HOW TO COMPLETE THIS TASK: From the text on the criminal investigation process, list every power that, according to the sentence beginning "Such powers can include", police may be given when emergency powers are authorised.

EXCERPTED TEXT:
=== Section Start ===

2. The Criminal investigation Process
You should be mindful of the fact that the exercise of police authority is regulated. The main police powers are defined by statutes including the: Law Enforcement (Powers and Responsibilities.) Act 2002. (LEPRA) and the Bail Act. 1978 NSW Police powers include:
1. The power to arrest (discussed in more detail below).
2. The power to issue cautions, warnings and infringement notices in relation to minor offences.
3. The right to obtain identification information, (name, address and provision of licence) for example from a driver or someone supervising a learner driver. If a vehicle is suspected of being used for a serious offence, the owner, driver, and passengers must provide their names and addresses to police; other examples: if police suspect that a person is under 18 and carrying or consuming alcohol in a public place or if a person is suspected of committing an offence on a train or part of a railway.
4. The power to stop and detain a person for the purposes of a search if the police have reasonable grounds to suspect that the person is carrying illegal articles (such as drugs) on their person or in their vehicle.
5. The power to enter premises to prevent a breach of the peace, domestic violence or to arrest someone.
6. Emergency powers may be authorised by the Commissioner of Police if there is a large scale public disorder, or the threat of one in the immediate future. Such powers can include the right of police to set up road blocks, declare alcohol free zones, disperse people, and request identification. These powers were given to police by Parliament in response to the Cronulla Riots in December 2005. They are contained in Part 6A of Law Enforcement (Powers and Responsibilities) Act 2002. Additionally police can be given special powers via specific legislation. An example of this is powers given to police during the APEC summit in Sydney in 2007, when access to Sydney’s CBD was cordoned off and monitored by police who also had extraordinary rights to search people. This legislation, the APEC Meeting (Police Powers) Act 2007, was seen by the government of the day as a necessary security measure to protect the heads of state attending the summit. Opponents of the legislation argued that it handed too much power to police at the expense of individual rights. (You may recall that the ABC’S Chaser program controversially managed to breach these security measures).
Citizens have discretion regarding whether to report a crime, assuming the police are not present, which is often the case. There are numerous factors which impact upon whether a citizen, victim or not, reports a crime to police. For example, sexual assaults are offences which are under reported, as are domestic violence related offences. You should consider the many reasons why crimes are reported and not reported. Fear of retribution from the offender is often a relevant concern in relation to domestic violence offenders. Apathy can also be a factor, perhaps a third party who witnessed the crime simply does not want to get involved in the process. Investigating crime
Including: gathering evidence, use of technology, search and seizure, use of warrants Investigating crime
Once police are aware that a crime has allegedly occurred, they will commence the investigation process to establish whether in fact a crime has occurred and to gather evidence to support an arrest and, if applicable, to substantiate charges being proven in court, beyond a reasonable doubt.

=== Section End ===

GIVEN INFORMATION:
=== Section Start ===

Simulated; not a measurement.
{"material": "Pn-3m SiC₂N₄(111), distorted by relaxation, on monolayer MoTe₂", "what": "A dielectric film's permittivity, and the inverse capacitance of its ideal interface, calculated in r²SCAN+rVV10", "check_against_measurements": "The interface capacitance from this method failed its check against measurements, so it is only an ideal, abrupt interface's and shouldn't be taken for a real device's. On six measured capacitors it did worse than guessing, being about 60 m²/F too low for two of amorphous Al₂O₃, for which sapphire stood in, and from 7 too low to 9 too high for the others. The permittivities were far better than guessing, but also missed the bars that were set beforehand: the static one through a few crystals with soft modes, and the electronic one narrowly.", "cell": {"method": "Both lattices are from r²SCAN+rVV10 in VASP, and the channel is strained to fit the film. This is the pair's smallest fit, whose faces needn't be those that would grow. The learned potential PET-MAD, with D3's dispersion, relaxed 32 placings and chose the endings and how the two lie, on a thicker channel that was then cut to one layer. r²SCAN+rVV10 in our DFT code then relaxed the stack to 0.01 eV/Å, within any symmetry that it nearly had, and with the channel's furthest plane of atoms held where that potential left it. The DFT runs have no spin. It wasn't searched for unstable modes, and nothing tests whether the two would react.", "film": {"bulk_lattice_lengths_A": [6.639, 6.639, 6.639], "atoms": 84, "thickness_between_outer_atoms_A": 17.4, "plane_at_the_interface_before_relaxing": "1 Si and 1 N"}, "channel": {"bulk_lattice_lengths_A": [3.546, 3.546, 14.239], "atoms": 21, "thickness_between_outer_atoms_A": 3.6, "plane_at_the_interface_before_relaxing": "7 Te", "strain_in_the_plane": "+0.1% and +0.1%"}, "shortest_distance_across": "2.66 Å, from the channel's Te to the film's Si"}, "warnings": ["The film meets the channel with a bare cut of its crystal, whose atoms lack neighbours. A real, passivated face may lie further off, and each Å of vacuum adds 11.3 m²/F.", "Some of these results are doubtful; see the notes after them."], "with_frozen_ions": {"method": "r²SCAN+rVV10, with electrons and then holes drawn in by a charged sheet over the film. The ions are frozen.", "program": "our DFT code", "no_value": "The gate changed the filling of the film's own levels by more than our limit, which is 2% of the added carriers, with both electrons and holes. That says nothing of a real stack's leakage, since this functional's gaps are too narrow and the levels may belong to the film's cut faces."}, "bulk_crystal": {"method": "The dielectric response of the film's bulk crystal in r²SCAN+rVV10, along the film's normal, at 0 K and in a fixed cell", "program": "our DFT code", "known_error": "Against measurements, the electronic value was 5% too high on average (41 crystals). The static one was a median of 5% off (43), but up to 60% too high where a mode is soft, and over three times too high in rutile.", "why_null": "The crystal has an unstable mode at 0 K, and so no static permittivity.", "pressure_at_this_lattice_GPa": -0.1, "static_permittivity": null, "electronic_permittivity": 2.49}, "structure": {"about": "As relaxed above. The first 84 atoms are the film's.", "cell_in_the_plane_A": [[9.39, 0.0], [-4.695, 8.132]], "symbols": "N Si N N N C C C C N N N Si N N Si N N N C C C C N N N Si N N Si N N N C C C C N N N Si N N Si N N N C C C C N N N Si N N Si N N N C C C C N N N Si N N Si N N N C C C C N N N Si N Te Mo Te Te Mo Te Te Mo Te Te Mo Te Te Mo Te Te Mo Te Te Mo Te", "positions_A": "-1.43 5.18 28.85; 5.47 2.42 28.35; 6.96 2.06 28.96; 4.35 1.30 28.86; 4.96 3.99 28.46; -0.40 5.47 28.38; 7.96 1.40 29.07; 3.28 0.78 29.09; 5.08 5.14 28.82; 8.98 0.78 29.25; 2.25 0.22 29.37; 5.05 6.29 29.19; 5.48 7.85 28.72; 0.75 5.77 27.85; -3.80 7.91 27.01; 0.78 6.11 26.25; 2.11 5.51 25.39; -0.66 5.74 25.39; 0.95 7.87 26.01; 0.35 -0.33 25.95; 3.04 4.75 25.32; -1.69 5.13 25.53; 5.60 0.89 26.22; 3.96 3.97 25.16; 6.62 4.59 25.59; 5.57 2.13 26.54; 5.52 3.39 25.26; -0.20 -0.45 24.88; 5.90 2.47 23.90; -0.19 -0.27 23.21; -3.72 6.85 22.51; 3.00 7.45 22.57; 0.17 1.32 22.79; 6.16 2.42 22.71; -2.72 6.20 22.43; 1.94 6.89 22.48; 0.20 2.52 22.80; -1.76 5.47 22.30; 0.84 6.40 22.36; 0.29 3.73 22.83; -0.16 5.10 21.95; 6.46 2.32 21.56; 0.00 4.74 20.31; 6.41 2.10 19.89; 7.95 1.69 19.34; 5.33 0.87 19.49; 5.94 3.54 19.14; -0.18 4.92 19.13; 8.97 1.05 19.45; 4.27 0.31 19.59; 5.98 4.74 19.24; 10.02 0.48 19.56; 3.25 -0.33 19.71; 5.94 5.94 19.32; 1.76 -0.62 18.97; -0.37 5.10 17.96; 1.91 -0.43 17.29; -0.33 4.77 16.30; 0.82 3.58 15.98; -1.85 4.24 15.80; 0.07 6.18 15.47; 1.25 -0.25 16.30; 1.92 3.11 15.83; -2.75 3.44 15.69; 4.55 -0.78 15.24; 3.00 2.58 15.71; 5.72 2.66 15.59; 4.37 0.36 14.90; 4.34 2.06 14.79; 5.27 8.07 15.31; 4.26 2.47 13.19; 0.49 -0.07 13.64; -3.06 7.01 13.00; 3.63 7.63 13.16; 0.80 1.48 13.03; 4.33 3.59 12.60; -2.07 6.38 12.77; 2.63 7.04 12.87; 0.84 2.65 12.83; -1.11 5.70 12.50; 1.56 6.56 12.56; 0.95 3.84 12.60; 0.48 5.37 12.16; 4.38 4.60 11.96; -0.24 1.90 6.00; -0.93 3.80 7.80; -0.24 1.86 9.58; 6.49 4.21 6.01; 5.82 6.15 7.81; 6.47 4.21 9.62; 5.80 0.73 6.01; 5.14 2.67 7.81; 5.83 0.75 9.62; 3.80 6.52 6.00; 7.81 0.33 7.78; 3.82 6.55 9.60; 3.13 3.06 6.01; 2.51 4.97 7.82; 3.12 3.02 9.61; -2.23 7.70 6.01; 1.78 1.51 7.78; -2.25 7.73 9.59; 0.45 5.38 6.04; -0.23 7.36 7.82; 0.46 5.37 9.51"}, "notes_on_the_results": {"warnings": ["In the film's middle, bonds have changed by 0.01 Å rms and the spacing by −13.5%. So it is no longer quite the named crystal."]}, "run_times": ["structure search with the learned potential PET-MAD and D3 (126 atoms): 489 s on 16 vCPUs (AMD EPYC).", "r²SCAN+rVV10 relaxation of the stack in our DFT code (105 atoms): 956 s on 16 vCPUs (AMD EPYC).", "r²SCAN+rVV10 gating of the stack with frozen ions in our DFT code, 2 runs (105 atoms): 520 to 578 s each on 16 vCPUs (Intel Xeon).", "r²SCAN+rVV10 dielectric response of the bulk crystal in our DFT code (14 atoms): 50 s on 16 vCPUs (AMD EPYC)."]}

=== Section End ===

SOLUTION:
- Set up road blocks
- Declare alcohol free zones
- Disperse people
- Request identification